Cinque Terre is a small stretch of coastline just west of La Spezia in Liguria. It is named after five villages: Monterosso al Mare, Vernazza, Corniglia, Manarola and Riomaggiore. It has a unique charm and was established as a National Park in 1999 and is also a UNESCO World Heritage Site. The villages are set on the steep hillside where cultivated terraces cascade down to the sea. No cars are allowed into the villages, but there is a local train that runs from La Spezia to Genoa that connects them. There is also a passenger ferry that runs between the five villages, except Corniglia. You can get the ferry from Genoa's Old Harbour, La Spezia, Lerici or Portovenere.

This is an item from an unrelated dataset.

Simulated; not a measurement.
{"material": "amorphous TeO₂", "defect": "Ta in place of Te", "method": "These results are calculated by density functional theory, in the hybrid HSE06 unless a key names another functional. The film is modelled by 6 periodic cells, with no surface, which were chosen from 8 for a low energy and a wide gap. First the learned potential PET-MAD-S 1.6 quenched them from the melt at about 50 K/ps, with springs to keep hot anions from pairing. r²SCAN then aged each by keeping whichever of over 100 local disturbances lowered it, and r²SCAN+rVV10 relaxed it to zero stress. Plain r²SCAN then relaxed its atoms once more. Each site is a random Te atom of a cell. The film only relaxes about the defect, and isn't melted or annealed with it, so an impurity that was there during growth may be bonded otherwise. Our plane-wave PAW DFT code relaxed each charge at fixed volume and spin, first in r²SCAN (500 eV) from distorted starts and from the neighbouring charges' structures, and then in HSE06 (450 eV) from the best of those, at Γ. Spin–orbit coupling and zero-point motion are left out. Charged cells have Kumagai and Oba's correction, and vertical levels that of Gake et al., both in our own code, with the film's dielectric constants from perturbation theory in r²SCAN, at Γ in one to three of its cells.", "known_error": "In our tests, mostly on vacancies, H and main-group guests in oxides and nitrides, a site's thermodynamic level in HSE06 moved by 0.05 eV in VASP at the same structures (root mean square), by 0.2 in a cell four times as large, and by 0.2 with 60% more starts, which moved a mean of six sites by 0.1. Most hardly moved, and a few by 1 eV or more. Those starts moved HSE06's vertical levels by 0.4 eV, and formation energies in both HSE06 and r²SCAN by 0.2, apart from two sites in Si₃N₄. Where we compared them, HSE06's gaps of such cells lay from about 1.5 eV under measured ones (SiO₂ and AlN) to about 1 over (Nb₂O₅), so whether a level near an edge is in a real film's gap isn't settled.", "check_against_measurements": "In HSE06, eleven vertical levels in amorphous oxides were 0.9 eV from measured absorption, photoemission and detrapping energies (root mean square), which misses our bar of 0.6, though an absorption also has the attraction that these leave out. The error in a change was 1.2 eV, against 2.1 for predicting none. HSE06's thermodynamic levels in two silicate glasses failed against redox potentials in melts: under 80% of pairs were in order, and changes were worse than predicting none. A melt compensates each charge and these cells don't, and the errors follow the defect's charge, by about 1 eV for each unit.", "definitions": "A level is the Fermi level at which two relaxed charges are equal in energy, whatever barrier lies between them. A vertical level keeps the atoms of its first charge, and has no attraction between electron and hole. Each method's edges are its own highest filled and lowest empty levels of the same cell with nothing added. They can be tail states, and they and the film's own traps can lie on the miscoordinated atoms that a fast quench leaves. U is the level at which a charge gains an electron less that at which it loses one. It is given only at sites where every carrier is on or beside the defect, and the spin on the Ta changes in both steps with no bond between anions made or broken, so its mean needn't be the difference of the mean levels. A carrier counts as spread if under about half of it lies in a sphere of 15 atoms' volume. So small a cell can't hold a shallow, hydrogen-like state. A state with no unpaired electron is spin-restricted. Each method has its own state of each charge, which is the lowest that it found, except that one with a spread carrier has to be 0.7 eV lower to count, and one with a carrier trapped elsewhere 0.5 eV. Charges that weren't tried can be lower, as the film itself can trap further carriers. A bond is any contact within 0.45 Å of the covalent radii's sum that no third atom bridges at over 80°. Formation energies have the Fermi level at the method's own valence edge, and exchange atoms with bcc Ta and trigonal Te. They leave out what the glass itself gained, where undoing the defect shows a gain. If the Ta held all the change, its formal valence would be the charge plus 4. An atom's spin or share is that in its Voronoi cell.", "charges_tried": ["+1", "0", "−1"], "site": "3 of 6", "place_angstrom": [10.84, 6.19, 4.36], "bonds_of_the_Te_that_was_there_in_r2scan": "O at 1.88, O at 1.91, O at 1.93 Å", "the_host_cells_atoms_by_number_of_bonds_in_r2scan": {"O": {"1": 4, "2": 59, "3": 5}, "Te": {"3": 6, "4": 21, "5": 7}}, "structure_before_relaxing_made_from_the_r2scan_host": {"lattice_angstrom": [[11.689, 0.413, 0.108], [0.408, 12.159, -0.186], [0.103, -0.189, 11.283]], "positions_angstrom": {"O1": [3.26, 4.94, 6.33], "O2": [4.18, 8.96, 10.59], "O3": [10.74, 4.18, 10.02], "O4": [5.55, 7.62, 1.23], "O5": [5.64, 3.93, 7.05], "O6": [0.35, 11.66, 9.03], "O7": [6.47, 4.13, 11.32], "O8": [8.82, 3.0, 3.57], "O9": [9.01, 12.42, 3.95], "O10": [1.46, 7.11, 0.15], "O11": [7.77, 5.45, 6.95], "O12": [10.88, 8.06, 4.29], "O13": [7.81, 9.71, 9.44], "O14": [1.95, 4.43, 10.61], "O15": [10.85, 7.01, 6.99], "O16": [8.89, 3.19, 0.95], "O17": [8.99, 0.51, 8.38], "O18": [0.44, 1.87, 5.2], "O19": [8.43, 5.95, 0.67], "O20": [6.99, 1.53, 10.5], "O21": [9.34, 10.75, 6.12], "O22": [8.94, 6.04, 4.64], "O23": [3.32, 7.07, 8.17], "O24": [5.22, 1.36, 7.02], "O25": [9.99, 0.0, 0.33], "O26": [1.69, 9.09, 3.88], "O27": [10.62, 7.76, 0.66], "O28": [4.15, 11.23, 5.41], "O29": [8.18, 9.56, 4.22], "O30": [6.61, 2.47, 1.99], "O31": [1.73, 1.72, 9.94], "O32": [3.09, 8.32, 1.69], "O33": [6.19, 5.41, 9.15], "O34": [1.6, 1.04, 2.68], "O35": [4.72, 3.92, 3.41], "O36": [8.31, 3.49, 9.14], "O37": [-0.43, -0.4, 6.59], "O38": [5.25, 12.32, 0.53], "O39": [4.53, 6.67, 3.9], "O40": [9.64, 10.31, 2.04], "O41": [8.12, 8.68, 0.53], "O42": [9.12, 7.38, 9.28], "O43": [6.41, 10.2, 6.38], "O44": [9.87, 3.98, 5.93], "O45": [3.16, 2.78, 8.02], "O46": [11.67, 6.57, 9.51], "O47": [6.04, 2.11, 4.54], "O48": [1.32, 6.47, 2.78], "O49": [2.12, 3.72, 2.27], "O50": [3.59, 11.19, 2.5], "O51": [4.33, 10.13, 8.07], "O52": [3.75, 5.55, 1.47], "O53": [4.48, 1.19, 9.74], "O54": [6.17, 12.07, 3.06], "O55": [6.7, 7.77, 7.94], "O56": [3.46, 1.34, 4.48], "O57": [1.02, 9.96, -0.29], "O58": [2.28, 9.59, 6.5], "O59": [5.37, 9.34, 3.53], "O60": [10.89, 2.61, 7.91], "O61": [13.44, 7.4, 5.84], "O62": [10.43, 5.86, 2.52], "O63": [10.73, 1.4, 2.59], "O64": [6.58, 7.69, 5.28], "O65": [7.82, 2.35, 6.4], "O66": [0.48, 2.58, 0.81], "O67": [7.73, 11.53, 0.38], "O68": [3.0, 11.38, 9.91], "Te69": [7.51, 4.32, 1.57], "Te70": [2.09, 5.96, 7.38], "Te71": [4.98, 1.97, 2.93], "Te72": [4.38, 9.57, 6.23], "Te73": [6.7, 0.92, 5.91], "Te74": [9.26, 10.42, 0.15], "Te75": [0.16, 5.71, -0.1], "Te76": [0.6, 11.78, -0.38], "Te77": [8.11, 4.29, 5.34], "Te78": [9.74, 10.68, 4.1], "Te79": [10.57, 11.31, 7.82], "Te80": [9.13, 7.36, 1.74], "Te81": [5.95, 5.99, 7.35], "Te82": [7.79, 8.96, 6.11], "Te83": [2.77, 12.04, 4.05], "Te84": [2.89, 9.55, 9.37], "Te85": [10.13, 6.02, 8.36], "Te86": [2.26, 3.03, 0.23], "Te87": [6.46, 3.32, 9.58], "Te88": [9.98, 2.54, 9.64], "Te89": [4.12, 3.04, 6.4], "Te90": [8.81, 1.54, 2.38], "Te91": [10.5, 1.92, 6.14], "Te92": [3.95, 7.2, 0.35], "Te93": [7.35, 7.98, 9.83], "Te94": [6.05, 7.59, 3.32], "Te95": [1.2, 8.15, 1.98], "Te96": [6.43, 12.06, 10.26], "Te97": [5.39, 10.77, 1.97], "Te98": [0.35, 2.43, 2.8], "Te99": [0.9, 8.7, 5.53], "Te100": [2.93, 0.85, 8.75], "Te101": [3.2, 5.15, 3.25], "Ta102": [10.84, 6.19, 4.36]}}, "gap_in_hse06_ev": 3.94, "gap_in_r2scan_ev": 3.1, "levels": [{"charges": "+1/0", "above_valence_edge_in_hse06_ev": 2.64, "below_conduction_edge_in_hse06_ev": 1.31, "above_valence_edge_in_r2scan_ev": 2.04,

For more energetic visitors, there is a trail, known as the 'Sentiero Azzurro' (The Blue Trail), that connects the five villages. It is 10 kilometres long and the height difference is over 600 metres throughout its length. It takes approximately five hours to complete. The stretch between Riomaggiore and Manarola is called the 'Via Dell'Amore' (The road of love) and varies in difficulty from easy to extremely difficult. The stretch between Manarola to Corniglia is the easiest part, although the main trail into Corniglia does end in 368 steps. The trail between Corniglia and Vernazza is steep at certain places but the stretch between Vernazza and Monterosso is by far the steepest. It winds through olive orchards and vineyards and can get rough but walkers are rewarded with the best view of the bay and the spectacular views of both Monterosso and Vernazza.
Although the whole of the Cinque Terre is interesting and full of trails and excursions it is well worth taking time to examine each of the villages as a separate entity. They are all within the province of La Spezia and running from north to south they are:
Divided by a tunnel for pedestrians and cars (there are very few cars in this village) Monterosso is divided into two parts, the old town and the new town.
The beach is the only large sand beac in the whole of the Cinque Terre which makes it popular with tourists during the summer. Originally the village was only accessible either by boat or along one of the tiny mule tracks which have been maintained and are now used as hiking tracks. Monterosso al Mare is famous for its lemon trees which can be seen growing in profusion around the whole area. There is a partially ruined Genoese castle and the Convent of Monterosso al Mare which has many historical treasures within its interior. The church of St. John the baptist has four marble columns and a square, medieval bell tower with four merlons on top.
Little has changed in Vernazza which was, and still is, a small fishing village with no cars. This village is considered to be the most beautiful of the five, if not one of the most beautiful in Italy.
In the past it had constant problems with pirates and in the 15th century it built a fortified wall to help them in their defence against the onslaughts. Later in history they terraced the land and planted vineyards creating a successful wine industry. In 2011, on October 25th, Vernazza was hit by torrential rain which caused extensive flooding and mudslides which left the village buried under four metres of mud and rubble. The village had to be evacuated and was classed as a state of emergency with over one million euros worth of damage. After a lot of hard work is now almost restored, the people have returned, businesses have reopened and it is once again ready to receive visitors.
This is the only one of the five which is not directly next to the sea but is perched on a promontory which is around 100 metres high.
One side is excessively steep and drops straight down to the sea, the other three sides are terraced and covered in vineyards. To access the village without a car you must climb up 382 steps or wind your way up the narrow road leading from the station. There is a bus which runs sporadically from the station to the village. Corniglia has narrow streets, the main one being Fieschi along which all the houses of the village run. One side of every house faces this road and the other side faces the sea. There is a small terrace in the rock from where it is possible to see the other four villages, Monterosso al Mare and Vernazza on one side and Manarola and Riomaggiore on the other.
Built on a rock 70 metres high Mararola is the second smallest of the five villages and also the oldest.
The local church, San Lorenzo, has a cornerstone dated 1338. Although the village is above sea level, unlike Corniglia, it does have direct sea access although not a proper beach. It does however have very clean, clear and deep water making it an excellent place for swimming. It is a charming village with narrow streets and pretty multi-coloured houses all facing the sea. It is a fishing village and is also famous for its production of wine, in particular a wine called Sciacchetrà.
The southernmost of the five, Riomaggiore is also the largest and the unofficial headquarters of the Cinque Terre with the office of the National Park being based there.
It has tall, multi-coloured houses with slate rooves lining steep, narrow roads interconnected by steps. Riomaggiore is pretty by day but when it is lit up at night it appears even prettier. It is also, due to its position, renowned for its beautiful sunsets.